Advice for improving home network setup - what to replace or buy?

  • Hello,


    I would be really grateful for some advice on what to do to improve my setup.


    Here is what I currently have:


    NAS

    G1840
    MSI B85M-E45
    12GB RAM (2x4GB and 2x2GB)
    1 x 64GB Crucial M4 SSD - for OMV
    2 x 2TB Samsung F4 Harddrives
    1 x 6TB WD Red Harddrive
    Superflower Golden Green 350w PSU
    Xigmatek Midgard Tower with 1 x 140mm exhaust fan and 1 x 120mm intake fan.


    Desktop PC


    i3-2105
    MSI H61MA-E35
    Antec NSK2480 Case
    2 x 4GB RAM
    60GB Sandisk Ultra SSD (for Linux Mint)
    12GB Samsung SSD (for Windows)
    1 TB Samsung F3 Spinpoint (for general use)
    1TB Samsung F1 Spinpoint (for backup)
    Antect High Current Gamer PSU

    Spare parts

    Antec Earthwatts 380w PSU
    3.5" IDE 500GB HDD
    2.5" SATA 500GB HDD


    Everything is connected via a gigabit switch.
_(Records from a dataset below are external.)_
Relaxed structures: AlAgCu2

In AlAgCu2, every Ag atom was replaced by Rh, In or Pt. Each began in the structure of AlAgCu2, and the atoms and the lattice relaxed within its symmetry.

AlAgCu2 (P2/m), relaxed in PBEsol (Quantum ESPRESSO):
{"group": "P2/m", "cell": {"a": 4.434, "b": 2.829, "c": 4.474, "beta": 105.33}, "sites": [["Ag", "1f", 0, 0.5, 0.5], ["Al", "1a", 0, 0, 0], ["Cu", "1e", 0.5, 0.5, 0], ["Cu", "1g", 0.5, 0, 0.5]]}

AlRhCu2 (P4/mmm), relaxed in PBE (VASP):
{"group": "P4/mmm", "cell": {"a": 3.614, "c": 3.964}, "sites": [["Al", "1a", 0, 0, 0], ["Cu", "2e", 0, 0.5, 0.5], ["Rh", "1c", 0.5, 0.5, 0]]}

AlPtCu2 (P2/m), relaxed in PBEsol (Quantum ESPRESSO):
{"group": "P2/m", "cell": {"a": 4.339, "b": 2.773, "c": 4.509, "beta": 107.08}, "sites": [["Al", "1a", 0, 0, 0], ["Cu", "1f", 0, 0.5, 0.5], ["Cu", "1g", 0.5, 0, 0.5], ["Pt", "1e", 0.5, 0.5, 0]]}

AlPtCu2 (P2/m), relaxed in SCAN (VASP):
{"group": "P2/m", "cell": {"a": 4.305, "b": 2.767, "c": 4.495, "beta": 106.99}, "sites": [["Al", "1a", 0, 0, 0], ["Cu", "1f", 0, 0.5, 0.5], ["Cu", "1g", 0.5, 0, 0.5], ["Pt", "1e", 0.5, 0.5, 0]]}

AlRhCu2 (P2/m), held on the lattice of AlAgCu2, relaxed in PBE (VASP):
{"group": "P2/m", "cell": {"a": 4.58, "b": 2.829, "c": 4.62, "beta": 107.51}, "sites": [["Al", "1a", 0, 0, 0], ["Cu", "1e", 0.5, 0.5, 0], ["Cu", "1g", 0.5, 0, 0.5], ["Rh", "1f", 0, 0.5, 0.5]]}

    The NAS runs OMV4 and uses TVHeadend and a Digbit R1 SAT>IP server to make and server recordings to 4 raspberry Pis on the network. Kodi watched statuses are stored on the NAS via MYSQL.


    Now to my problem:


    1. I have virtually no backup provisions in place (very unwise, I know).


    What I currently have is a folder (just shy of 1TB data) on my NAS, that contains all my irreplaceable stuff - photos etc.
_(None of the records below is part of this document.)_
Relaxed structures: P63/mmc MoSe2(0001) on Fm-3m Ar(111)

4 cells of MoSe2(0001) on 3 of Ar(111), with [2-1-10] along [1-21]; the film is strained by −4.2% and −4.2% in the plane and +2.6% along its normal. The learned potential PET-MAD placed the film on the substrate, for up to three pairs of terminations. DFT then relaxed up to 6 Å on each side of the interface, with the rest of the substrate held and the rest of the film rigid, and the same atoms of each slab alone.

The interface (21 Ar, 16 Mo and 32 Se atoms), relaxed in r2SCAN+rVV10:
69
Lattice="0 6.3399 0 -5.4905 -3.1699 0 0 0 60.48" pbc="T T F"
Ar -3.694 -0.013 7.352
Ar -0.034 -0.013 7.352
Ar -1.864 3.157 7.352
Ar -3.703 -2.132 10.441
Ar -1.873 1.038 10.441
Ar -0.043 4.208 10.441
Ar -1.83 -1.057 13.581
Ar -3.66 2.113 13.581
Ar 0 2.113 13.581
Ar -3.66 0 16.569
Ar 0 0 16.569
Ar -1.83 3.17 16.569
Ar -3.66 -2.113 19.558
Ar -1.83 1.057 19.558
Ar 0 4.227 19.558
Ar -5.446 -2.786 22.734
Ar -3.612 0.382 22.733
Ar -1.784 3.554 22.719
Ar -3.524 -1.631 25.827
Ar -5.397 1.539 25.815
Ar -1.711 1.561 25.838
Se -4.468 -1.325 29.524
Se -1.721 0.258 29.522
Se -4.464 1.845 29.524
Se -1.721 3.43 29.52
Mo -3.549 0.259 31.23
Mo -0.807 1.845 31.229
Mo -3.549 3.43 31.229
Mo -0.806 5.014 31.229
Se -4.466 -1.325 32.936
Se -1.72 0.259 32.938
Se -4.465 1.845 32.936
Se -1.72 3.43 32.938
Se -3.552 0.263 36.235
Se -0.807 1.848 36.235
Se -3.552 3.433 36.235
Se -0.807 5.018 36.235
Mo -4.466 -1.322 37.941
Mo -1.721 0.263 37.941
Mo -4.466 1.848 37.941
Mo -1.721 3.433 37.941
Se -3.551 0.263 39.648
Se -0.806 1.848 39.648
Se -3.551 3.433 39.648
Se -0.806 5.018 39.648
Se -4.466 -1.323 42.961
Se -1.721 0.262 42.961
Se -4.466 1.847 42.961
Se -1.721 3.432 42.961
Mo -3.552 0.262 44.666
Mo -0.807 1.847 44.666
Mo -3.552 3.432 44.666
Mo -0.807 5.017 44.666
Se -4.465 -1.322 46.372
Se -1.72 0.263 46.372
Se -4.465 1.847 46.372
Se -1.72 3.432 46.372
Se -3.546 0.264 49.687
Se -0.8 1.849 49.687
Se -3.546 3.434 49.687
Se -0.8 5.019 49.687
Mo -4.46 -1.321 51.385
Mo -1.714 0.264 51.385
Mo -4.46 1.849 51.385
Mo -1.714 3.434 51.385
Se -3.543 0.264 53.091
Se -0.798 1.849 53.091
Se -3.543 3.434 53.091
Se -0.798 5.019 53.091

The strained slab of P63/mmc MoSe2(0001) alone (16 Mo and 32 Se atoms), relaxed in r2SCAN+rVV10:
48
Lattice="0 6.3399 0 -5.4905 -3.1699 0 0 0 38.4" pbc="T T F"
Se -4.463 -1.324 7.417
Se -1.719 0.26 7.416
Se -4.464 1.845 7.417
Se -1.718 3.43 7.418
Mo -3.548 0.261 9.123
Mo -0.803 1.844 9.123
Mo -3.549 3.43 9.122
Mo -0.802 5.016 9.123
Se -4.463 -1.325 10.83
Se -1.718 0.261 10.831
Se -4.463 1.846 10.831
Se -1.718 3.431 10.829
Se -3.553 0.262 14.133
Se -0.808 1.847 14.133
Se -3.553 3.432 14.133
Se -0.808 5.017 14.133
Mo -4.467 -1.323 15.839
Mo -1.722 0.261 15.839
Mo -4.467 1.846 15.839
Mo -1.722 3.431 15.839
Se -3.553 0.262 17.546
Se -0.807 1.847 17.546
Se -3.553 3.432 17.546
Se -0.807 5.016 17.546
Se -4.467 -1.324 20.859
Se -1.722 0.261 20.859
Se -4.467 1.846 20.859
Se -1.722 3.431 20.859
Mo -3.553 0.261 22.564
Mo -0.808 1.846 22.564
Mo -3.553 3.431 22.564
Mo -0.808 5.016 22.564
Se -4.466 -1.324 24.269
Se -1.721 0.261 24.269
Se -4.466 1.846 24.269
Se -1.721 3.431 24.269
Se -3.547 0.263 27.585
Se -0.801 1.848 27.585
Se -3.547 3.433 27.585
Se -0.801 5.018 27.585
Mo -4.461 -1.323 29.283
Mo -1.716 0.262 29.283
Mo -4.461 1.847 29.283
Mo -1.716 3.432 29.283
Se -3.544 0.263 30.989
Se -0.799 1.848 30.989
Se -3.544 3.433 30.989
Se -0.799 5.017 30.989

    I mirror this folder to the F1 Spinpoint in my desktop by simply adding a copy of a file to both at the same time.


    Everything else on my NAS is not backed up - potentially, lots of recordings and other media to lose.


    2. My NAS is big, slightly noisy and uses up more electricity than I would perhaps like. It is left on 24/7.


    tkaiser has become a bit of hero of mine, on here, as I love his thoughts on using ARM devices that use a fraction of the space and electricity that regular servers do.


    What to do?


    My intial reaction is to build a small, more efficient NAS and then convert the current NAS into a backup server.


    I would buy a new 4TB Hard drive and put this , the 6TB HDD and the SSD into the new system.


    The backup server would then have the following storage for backups:


    2 x 2TB,
    1 x 1 TB
    2 x 500GB


    Which should be enough to backup most of my NAS data.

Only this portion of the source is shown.